New Mexico State University recently held a symposium bringing together Indigenous leaders who are fighting to protect water resources. These water protectors shared stories about their work on the frontlines.

It’s a warm November afternoon. Spray can artists gather on the corner of University and Solano to work on a mural.

 

“What we’re trying to do is promote the importance of water,” says Saba, a local artist. “So we do it through public, live art. This piece depicts the cycle of water from the clouds to the mountains to the streams all the way down to the oceans.”

 

Saba is Navajo and Jemez Pueblo from Northern New Mexico. He calls his art form Arrowsoul.

 

“We use Aerosol paint for our medium and also we use arrows in our letters,” he says. “We use arrows to hunt. We use arrows to defend ourselves. So Arrowsoul art is what we call it.”

 

Saba says the mural shows how humans both depend on and damage water sources.
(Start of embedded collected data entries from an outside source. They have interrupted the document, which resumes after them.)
DFT results

[r²SCAN+rVV10] hexagonal TlMo3Se3 (P63/m): colour CIELAB (L*) = 73, colour CIELAB (a*) = -4, colour CIELAB (b*) = 0.00, colour CIELAB (C*) = 4
[r²SCAN+rVV10] tetragonal CaTeSe2 (P4/mmm): colour CIELAB (L*) = 98, colour CIELAB (a*) = -4, colour CIELAB (b*) = 11, colour CIELAB (C*) = 12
With HSE06+D3, we obtain for GaInAg₂Se₄ (space group I4̄) a computed direct band gap of 1.26 eV, a computed fundamental gap including spin–orbit effects of 1.20 eV, a ρ_calc of 5.85 g/cm3 and a decomposition energy (negative if stable) of 1 meV per atom. When AgGa0.5In0.5Se2 (alloy, I-42d) is measured, the band gap is 1.4 eV (optical transmission edge). Calculations on ZnC₆O₈N₂·2H₂O (space group C2/c) with DFT-HSE06 yield a computed direct band gap of 3.08 eV. Calculations on GaCu₂BSe₄ (space group I4̄) with HSEsol yield a computed direct band gap of 2.20 eV, a computed fundamental gap including spin–orbit effects of 2.13 eV, a ρ_calc of 5.76 g/cm3 and a decomposition energy (negative if stable) of 10 meV per atom. Calculations on Cs2NaCrF6 (space group R-3m) with DFT-HSE06 yield a computed direct band gap of 5.93 eV and a computed fundamental gap including spin–orbit effects of 5.91 eV. With DFT-HSE06, we obtain for Sb2Se2S (space group Pnma) a computed direct band gap of 1.71 eV and a computed fundamental gap including spin–orbit effects of 1.49 eV. As measured, Sb2Se2S (alloy, Pnma) has a band gap of 1.25 eV (nanostructure, optical absorption). With DFT-HSE06, we obtain for V₂Cd₂O₇ (space group P1̄) a computed direct band gap of 4.16 eV and a computed fundamental gap including spin–orbit effects of 4.16 eV. With DFT-HSE06, we obtain for Co₂ZnS₄ (space group Fd3̄m) a computed direct band gap of 2.49 eV. Calculations on CaNb2O6 (space group Pbcn) with DFT-HSE06 yield a computed direct band gap of 5.42 eV.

crystal	symmetry	system	method	result
alpha-rhombohedral elemental boron	-	uniaxial strain ε = -1.5% along [11-20]	PET-OMAD-S (machine-learned potential)	E(ε) − E(0) 2.240 meV/atom; uniaxial stress (tension positive) -6.746 GPa
beta-tellurium(VI) oxide	-	(0001) biaxial strain, ε = +2.4%	LAK	E(ε) − E(0) 5.073 meV/atom; ⟨σ_∥⟩ (tension positive) 3.468 GPa
chalcopyrite zinc tin diphosphide	I-42d, tetragonal	uniaxial strain ε = -0.8% along [001]	LDA	E(ε) − E(0) 0.357 meV/atom; uniaxial stress (tension positive) -0.648 GPa
Pb2SnSSe2	P-3m1, trigonal	(10-10) biaxial strain, ε = +1%	optB86b-vdW	E(ε) − E(0) 1.401 meV/atom; ⟨σ_∥⟩ (tension positive) 0.834 GPa
Sr2AgAuO4	C2/m, monoclinic	(100) biaxial strain, ε = +1%	PBEsol+D3(BJ)	E(ε) − E(0) 1.027 meV/atom; ⟨σ_∥⟩ (tension positive) 1.333 GPa
ditantalum pentoxide	Pmmn, orthorhombic	uniaxial strain ε = -1% along [001]	PET-MAD-S 1.6 (machine-learned potential)	E(ε) − E(0) 1.528 meV/atom; uniaxial stress (tension positive) -4.579 GPa
NaCl-type baria	-	uniaxial strain ε = +2.4% along [001]	r2SCAN	E(ε) − E(0) 3.679 meV/atom; uniaxial stress (tension positive) 2.213 GPa
In3GaAlSb5	R3m, rhombohedral	applied [0001]–[1-100] shear of +4.5%	HSE12s+SOC	E(ε) − E(0) 4.954 meV/atom; τ 1.078 GPa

A child swims in a clear pool of water, which then gets trapped behind a dam. It later spews out of a pipe and has turned electric, contaminated green. There’s a big billboard that says Water Is Life in the distinct white Coca Cola font.

 

Guadalupe Vargas also works on the mural. “Water is life has become a movement but there’s a lot people that seem to be marketing it and making money off it and maybe not helping out the movement,” Vargas says. “So that’s what the billboard in the rainforest represents.”

 

Vargas came from Amarillo to help out with the mural.

 

“I mean people traveled to North Dakota to go fight, so seven hours is nothing for me to come here to do my part,” he says.

 

He’s referring to the water protectors who travelled to the Standing Rock Sioux Reservation to protest the Dakota Access Pipeline, which, they claimed, would destroy the reservation’s clean drinking supply and damage sacred sites.

 

Vargas sees this mural as an extension of that work. He hopes it wakes people up and changes how they think about water. “If we pollute it or waste it, we’re gonna die,” he says.

 

Vargas and Saba aren’t creating this mural in a vacuum. They’re here for an Indigenous Water Protectors symposium, hosted by New Mexico State University. The two-day event brings water protectors together from across the U.S. and from Guatemala to share stories and examples of their work. There’s a water ceremony, panel discussion, and an evening celebration - featuring three-time Native American Music Award winner Artson.

 

The symposium is held in November to celebrate Native American Heritage Month.

 

Claudia Montesinos is with the Frontera Water Protection Alliance, in El Paso. She she’s Quechua from the Southern Andes of Peru.

 

“I was born here but raised bi-culturally and with a really deep and strong connection to my ancestral homeland,” she says.

 

Like Guadalupe Vargas, Montesinos hopes to - as she puts it - shake people’s consciousness.

 

“We are asleep in so many ways, and we are so comfortable,” she says. “And we haven’t run out of water yet, you know. The tap still turns on.”

 

But, she says, there are many threats to local water sources. Right now, she’s most concerned about a method of oil and gas extraction.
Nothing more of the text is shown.